Other Government initiatives seem to be aimed at destroying the credibility of the system; for example, the introduction of the tax surcharge, which has been a complete debacle. Nobody knows how it’s supposed to work with defined benefit funds, while some industry funds have spent more in administering the surcharge than has been raised from members in tax. On one hand, it might look like the Government wants to destroy the attractiveness of superannuation, so that the SGC can be abolished and everyone breathes a sign of relief, opting out being the first step of this strategy.

 

On the other hand, retention of the SGC, if access is restricted until pension age, could be used to, in effect, replace the old age pension. It won’t do more than this, given the Government’s decision not to proceed with the former Government’s plan to increase superannuation savings to 15 per cent, the level required to provide adequate income in retirement. The replacement of this with the savings rebate shows, as much as anything else, the narrowness of this Government’s vision, putting the political imperative of being seen to reward past savings ahead of the goal of actually increasing national savings.

 

While superannuation is a necessary supplement to the social security system, given the aging of the population, the union movement never saw it as a substitute.
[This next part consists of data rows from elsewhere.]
First-principles data

- YSc2O4 in Cmcm: r2SCAN+rVV10 V/N 12 Å^3/atom
- ordered Mg0.2Cd0.8Te in I-4m2: r2SCAN ρ 5.28 g/cm³, decomposition energy (negative if stable) 1 meV atom⁻¹, cohesion energy 2.40 eV atom⁻¹
- BiAsTeSe2 in R3m: vdW-DF3-opt2 ρ 6.88 g/cm³, decomposition energy (negative if stable) 4 meV atom⁻¹
- Ti2SnO6 in P42/mnm: derived from HSE06, and from the study of doping limits (r2SCAN, against HSE06's band edges) doping-limit window width 2.03 eV
- ScGaO3 in P63cm: HSE06 theoretical direct gap Eg^dir 5.11 eV, theoretical Eg^SOC 4.99 eV
- Dy5Tl3 in P63/mcm: r2SCAN (remark: 4f moments left out) magnetization M 0.0 μB per atom
- MoAs2 in C2/m, NSP calculation: r2SCAN+rVV10 ρ 8.10 g/cm³, cohesion energy 4.34 eV atom⁻¹, density of states at the Fermi energy 0.306 per eV per atom
- Sr2PdO3 in Immm: HSE06 with spin-orbit coupling where it matters, over all directions conduction-band effective mass 0.51 mₑ
- La4O4SeS2(101) surface in Amm2: r2SCAN γ_surf 0.7 J m-2
- half-Heusler LiMgAs: HSE06 theoretical direct gap Eg^dir 2.27 eV, theoretical Eg^SOC 2.07 eV
- Ho2HgO4 in C2/m: r2SCAN V/N 15 Å^3/atom [experimental value: volume = 14.80 Å³/atom (diffraction)]
- Nd2PtO4 in Cmce: r2SCAN (remark: 4f moments left out) magnetization M 0.0 μB per atom
- CaSmAlO4 in I4mm: HSE06 V/N 11 Å^3/atom
- Mg32C15Sb in Im-3m: r2SCANh V/N 14 Å^3/atom
- Ba4Mg in C2/m: r2SCAN ΔEf 0.0 eV atom⁻¹
- Tm4HfN5(001) surface in I4/m: r2SCAN γ_surf 1.3 J m-2
- double perovskite Ba2CaTeO6: HSE06 theoretical direct gap Eg^dir 5.35 eV, ρ 6.03 g/cm³, decomposition energy (negative if stable) -76 meV atom⁻¹ [experimental value: density = 6.04 g/cm³ (perovskite-type, X-ray density)]
- 6H-SiC, Bi replacing C (BiC): the study of a defect in HSE06 (with r2SCAN's lattice and size correction) HSE06 donor ionization energy 0.21 eV, distance of the deepest charge transition level from the closer band edge, calculated with HSE06 0.21 eV
- Si2BP in I-42d: G₀W₀@r2SCAN theoretical spin-orbit-corrected G0W0 minimum direct gap 1.07 eV, theoretical energy difference between the lowest direct and fundamental quasiparticle gaps (G₀W₀ including spin–orbit coupling) 0.00 eV
- 4H-SnS2 in P63mc, neutral S-site vacancy (VS): r2SCAN total magnetic moment difference (cell with one vacancy minus perfect cell) 0.00 μ_B
- FeNbTe3 in P21/m: r2SCAN+rVV10 magnetization M 0.0 μB per atom
- VCo4Ga3 in I4/mmm: r2SCAN bulk elastic modulus 187 GPa
- MgGeO3 in R3c: HSE06 theoretical band gap 4.6 eV [experimental value: MgGeO3 (Pbca): optical gap = 5.68 eV (polycrystal, 295 K, diffuse reflectance)]
- güggenite (Cu2MgO3), (001) surface: r2SCAN ionization potential (IP) 3.7 eV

crystal; functional; result
Pnma GeSe (100) on I222 Ag2BaSnSe4 (001); r²SCAN+rVV10; "separation work 0.285 J m-2; shortest film–substrate distance 3.09 Å; interfacial dipole energy -0.123 eV"
Pnma SrZrO3 (001)/F-43m GaAs (110) interface; r²SCAN+rVV10 with HSE06 band edges; "valence band step from GaAs to SrZrO3 -3.56 eV; conduction band step from GaAs to SrZrO3 0.433 eV"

Simulation summary

* W2C (P-31m), neutral C vacancy, site 2d at 1/3 2/3 0.5, C-rich: r2SCAN meta-GGA formation enthalpy 0.1 eV
* Cu2Se3 (Fdd2), (130) surface, ending in Cu over Se: r2SCAN meta-GGA WF 5.3 eV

Within HISS+SOC, Sc3GeTe2 in P-3m1 is found to have a calculated band gap of 0.00 eV. Within hybrid DFT (HSE06), lithium fluoride in P6_3/mmc is found to have a calculated band gap of 9.92 eV. In experiments on LiF (Fm-3m), the band gap is 13.6 eV (direct, at zone centre).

Q: What does PET-MAD-S 1.6+D3(BJ) (machine-learned potential) give for AlAgMo₂O₈ (aluminum silver molybdenum oxide) (P-3m1)?
A: The V/N is 14.0 A^3/atom.

Task: estimate the LDA result for BaSrZnP₂ (barium strontium zinc phosphide) (Cmc2₁).
Answer: V/N 25.4 A^3/atom

Q: What does HSE06 give for Zr₄Pt₂NiPd intermetallic (P1) (ordered P1 structure with 56% unlike-atom pairs)?
A: The electronic density of states near the Fermi level (within about 0.4 eV) is 0.598 states/eV per atom.

Task: estimate the PBEsol result for Pd3Te8 (R-3).
Answer: electronic density of states near the Fermi level (within about 0.4 eV) 0.504 states/eV per atom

Calculated properties

RPBE + defect scattering theory predicts that the Zr_{Al} defect in cubic zirconium trialuminide [Pm-3m] (remark: not checked against measurements) has a residual resistivity in the dilute limit of 18.3 μΩ cm per at.%.
r2SCAN+rVV10 predicts that Ga-site Bi in free-standing GaSe single layer (remark: such values missed their lab check) has a transition level above valence band (+2/+1) of -0.24 eV, a transition level below conduction band (+2/+1) of 2.83 eV, a transition level relative to the vacuum level (+2/+1) of -6.32 eV, a transition level above valence band (+1/0) of 0.43 eV, a transition level below conduction band (+1/0) of 2.16 eV and a transition level relative to the vacuum level (+1/0) of -5.65 eV.
r2SCAN+rVV10 predicts that Hf(NMe2)4 adsorbed on bare NiSi(010), in the setting Pnma, whose b is the shortest axis (coverage 0.44 per nm², intact) (remark: partly dissociated, with a bond stretched by over 18%; the thin slab distorts; the surface is metastable, as it has a lower form) has a shortest bond from adsorbate Hf to surface Ni of 2.99 Å, a shortest bond from adsorbate Hf to surface Si of 2.96 Å, a shortest bond from adsorbate N to surface Si of 1.84 Å, a largest change in Hf-N bond length on adsorption of 0.381 Å, a largest change in C-N bond length on adsorption of 0.048 Å and a largest change in C-H bond length on adsorption of -0.010 Å.
r2SCAN on r2SCAN+rVV10 geometries gives intact adsorbed SiMe3Cl on bare non-crystalline InGaZnO₄ (coverage 0.86 per nm²) (remark: one small patch, and a learned potential made the glass; at best metastable, as a reacted form is lower) a shift of the vacuum level by the adsorbate (relative to the adsorbate-free surface) of -1.12 eV.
Calculated properties

* dissociation of adsorbed SiF(CH3)2 into adsorbed Si(CH3)2 and F on Ir(111): r2SCAN+rVV10//rev-vdW-DF2 (remark: not checked against measurements) reaction energy at infinite separation of the adsorbed species 0.98 eV
* H2PO4⁻-mediated Si–N bond breaking in the Si(NH2)2F-NHSiH3 cluster model of silicon nitride in water, 3 additional explicit H₂O, etchant at 1 mol L⁻¹, associative reaction path: r2SCAN-D4/SMD//B3LYP-D4 (remark: this method missed its lab check; probably overstates the barrier, as another protonated group would leave first; rough, as its top isn't a saddle; ωB97M-V's Si-N barriers are far below those from measured etch rates) maximum Gibbs energy rise from the reactants or any minimum to a later transition state at 25 °C 49.0 kJ/mol, log10(k_Eyring/s⁻¹) per bond at 25 °C with 1 mol/L etchant 4.2
* Ge (Fd-3m), under (110)[001] shear, all other stress components relaxed: r2SCAN meta-GGA Cauchy shear stress τ under 21% shear deformation 11.7 GPa, Cauchy shear stress τ under 24.5% shear deformation 12.4 GPa, Cauchy shear stress τ under 28% shear deformation 12.7 GPa, Cauchy shear stress τ under 31.5% shear deformation 12.3 GPa
* gas-phase dissociation SiH2F(NsBu2) → SiH2F + NsBu2: PBE0-D3(BJ)//ωB97X-D3(BJ) (remark: not checked against measurements) bond dissociation energy at 0 K 3.96 eV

Computed values

## Cr2 Na6 O7 in Pc, no. 7
PBE+U results
E<sub>f</sub>: -1.92 eV/atom

## As2 Li2 Mg3 S1 in P4/mmm, no. 123
GGA-PBE results
E<sub>f</sub>: -0.76 eV/atom

## Al2 As1 In1 P2 in Imm2, no. 44
PET-OMAD-S (machine-learned potential) results
E<sub>f</sub>: -0.41 eV/atom

## Br2 Cl1 K3 in P3m1, no. 156, P3m1 order with 31% unlike pairs
GGA-PBEsol results
E<sub>f</sub>: -1.86 eV/atom

## hexagonal WSi<sub>2</sub> in P6<sub>4</sub>22, no. 181
GGA-PBE results
E<sub>f</sub>: -0.27 eV/atom
experimental value: WSi2 (I4/mmm): formation enthalpy = -91.8 kJ/mol

## FePtNi2 in Pmmm
MACE-MPA-0 (machine-learned potential) results
E<sub>f</sub>: -0.10 eV/atom

## Al1 In1 Sb2 in P-4m2, no. 115
GGA-PBEsol results
E<sub>f</sub>: -0.09 eV/atom

## O8 Ti3 V1 in C2/m, no. 12
WC results
E<sub>f</sub>: -3.11 eV/atom

## CoPtAl2 in P4/mmm
PET-OMat-S (machine-learned potential) results
E<sub>f</sub>: -0.77 eV/atom

## C2 Pb1 Si1 in Pmm2, no. 25
DFT-LDA results
remark: doubtful: it includes the strain energy of another functional's geometry
E<sub>f</sub>: 0.86 eV/atom

## TiTaSi2 in Pmmm
DFT-LDA results
E<sub>f</sub>: -0.46 eV/atom

## GaAlBN3 in P3m1
revPBE results
remark: doubtful: it includes the strain energy of another functional's geometry
E<sub>f</sub>: -0.48 eV/atom

## CaYSbS in P4/mmm
rev-vdW-DF2 results
E<sub>f</sub>: -1.67 eV/atom

## C4 Pb1 Si3 in P3m1, no. 156
PBEsol+SOC results
remark: doubtful: it includes the strain energy of another functional's geometry
E<sub>f</sub>: 0.39 eV/atom

## Ni2 Pd1 in P6<sub>3</sub>/mmc, no. 194
SevenNet-l3i5 (machine-learned potential) results
E<sub>f</sub>: 0.14 eV/atom

## HgBa2CdO4 in P4/mmm
GGA-PBEsol results
E<sub>f</sub>: -1.65 eV/atom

The availability of superannuation before pension age is a critical element in the system, particularly the shift to earlier, often involuntary, retirement. If superannuation is simply a substitution for the pension, workers will turn against it. Many know that they have no hope of getting a job if they become unemployed in their fifties. That’s why, when the Government announced that the preservation age would gradually increase to age 60, the ACTU resolved that any move to increase it beyond this point would lead to a national industrial campaign, including stoppages of work.

 

It is hard, at this point of the political cycle, to be sure of where superannuation is going. It would seem that after the announcement of the tax package tomorrow, which is not expected to do anything in relation to retirement savings, that an election will be held relatively soon. It is unlikely that the superannuation choice legislation will come back before the Senate prior to that election.

 

There is every chance that Labor will win, which will give us the opportunity to restore some proper direction to superannuation. Whatever happens, this issue is too important to fall victim to short-term opportunism – the union movement will do all it can to make sure that doesn’t happen.